Called the Semi, the new truck can complete the sprint from 0-60 in just five seconds without a trailer.
The same feat would take a comparable diesel lorry 15 seconds.
With a 36,000kg load, the Tesla will accelerate from a standstill to 60mph in 20 seconds, as opposed to one minute by a conventional truck.
The American manufacturer also claims that the Semi’s regenerative braking recovers 98 per cent of kinetic energy to the brakes, giving the electric truck “a basically infinite brake life”.
The carbon-fibre cab features a central driving position – just like a McLaren F1 – with two large screens either side of the steering wheel providing the driver with easy access to navigation, electronic data logging and blind-spot monitoring.
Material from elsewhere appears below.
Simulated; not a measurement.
{"capacitor": "A film of tetragonal (P4mm) BaTiO₃ (001), 17 cation planes thick, ending in TiO₂, at the polar bulk's lattice, between SrO-ended SrRuO₃(001) electrodes, with Zr in place of all the outermost cations at the top face", "model": "It's a periodic stack of one domain at 0 K, with coherent interfaces that start abrupt, though the search may move their outermost anions. One slab of the electrode joins the film's top to the next image's bottom, which shorts the capacitor. The cell's area is 15.7 Å², each plane has 1 of the film's cations, and the electrodes are strained onto it. All but three planes at each face of the film move sideways as one, so in its middle the octahedra can't tilt, nor the film polarise in its plane. Each electrode is centred on the film's fourfold axis, and the stack is held to whatever symmetry it has.", "method": "Plane-wave PAW DFT in VASP 6.6.1 at 520 eV, with 6 irreducible k-points, Gaussian smearing of 0.15 eV and no spin. For each face the learned potential PET-MAD proposed structures, from the registries that keep the fourfold axis, at one orientation of the electrode. The whole stack's atoms and its third cell vector were then relaxed in r²SCAN+rVV10, with PET-MAD proposing the steps. Every other method is a single point on that structure. A barrier is the distance from the Fermi level to the film's band edge, extrapolated to its outermost cations along the straight line of the electrostatic potential at its middle's atoms, whose slope is the field. r²SCAN+rVV10's edges are those of a crystal that repeats the film's middle, on a Γ-centred mesh and without spin–orbit coupling. Each other method's edges are those, moved by its difference from r²SCAN+rVV10 in the bulk. r²SCAN+rVV10, PBEsol, LDA and RPBE, whose gaps are too small, are each self-consistent in the whole stack, as is TASK, whose gap is wider. The values with HSE06's edges keep r²SCAN+rVV10's potential and Fermi level in the stack. The polarisation is the Berry phase of the crystal that repeats the middle, and the displacement field adds the electrons' response to the field, by PBEsol's optical permittivity. A layer's offset is null where it lacks a fifth or more of the bulk's anions. A contact is a pair within 1.2 times the sum of its covalent radii, and isn't a bond where anions lie between two metals.", "known_errors": "These ideal interfaces miss our marks against measured ones, which are rough, oxidised and full of defects. So far 46 barriers with HSE06's edges are a mean of 0.5 eV (22%) off, and their changes between electrodes 0.4 eV (92%), with 75% of signs right. In GaN the Fermi level always came out too near the valence band, by up to 1.2 eV. In our own tests, HSE06 in the whole stack differed from its edges alone by a mean of 0.14 eV, and by up to 0.5 (16%). An electrode twice as thick moved two stacks' barriers by up to 0.07 eV (3%), and Quantum ESPRESSO matched VASP's PBEsol barriers to a mean of 0.01 eV (under 1%). The barriers' changes on switching also miss our mark. So far seven are a mean of 0.6 eV (128%) from measured ones, which is worse than guessing no change. SrRuO₃'s screening length on BaTiO₃ is 2.1 and 3.4 times two measured ones. An electrode twice as thick moved two stacks' changes by 0.05 eV (14 and 21%). The three built-in voltages that we have so far checked against measurements were a mean of 1.3 V (about 380%) off, and two had the wrong sign. These energies have no measured values to be checked against. Faces of nearly the same energy can have very different barriers, and the search can miss a lower one. In 19 cases that were searched again, 17 ended within 0.04 J/m² and about 0.2 eV (11%) in their barriers. Two, on NbN and TaC, differed by 0.5 and 0.9 J/m², the first with a barrier 0.8 eV (24%) away. Between HfO₂, Hf₀.₅Zr₀.₅O₂ and ZrO₂ on one electrode, beyond the usual shift between those films, a fifth of the barriers differed by over 0.25 eV (13% of their mean), and the worst by 2 eV, which can reverse the change on switching. So such a difference may come from the face that was found, and not from the film or electrode.", "numerical_checks": {"polarised_upwards": "The relaxation took 7 DFT points, and left a largest force of 0.030 eV/Å. A single point with spin ended with moments of up to 1.51 µB, on Ru, and an energy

Tesla’s new Megacharger high-speed DC charging is also claimed to be able top up the Semi’s range by 400 miles in 30 minutes.
Megachargers could be installed at origin or destination points, as well as along routes with heavy traffic.
The truck’s battery has been “designed to support repeated charging cycles for over a million miles”.
Fewer moving parts than a regular lorry will also help keep maintenance costs down.
A suite of safety technology also features on the Semi.
This includes a reinforced battery, and a windshield made of “impact resistant glass”.
Tesla CEO Elon Musk reportedly quipped that the glass would “survive a nuclear explosion, or you get a full refund”.
A range of onboard sensors also help to prevent the chance of jackknifing, while cameras help with object detection and reduce blind spots.
Semi-autonomous driving capabilities are provided through the latest Enhanced Autopilot suite, which can keep the truck in lane and also deploy its brakes.
No word on pricing has been given, although Tesla claims Semi owners can expect to gain US$200,000 (circa £151,000) in savings on fuel costs over one million miles.
Reservations can be made for US$5,000 (circa £3,800) per truck. Production is scheduled for 2019.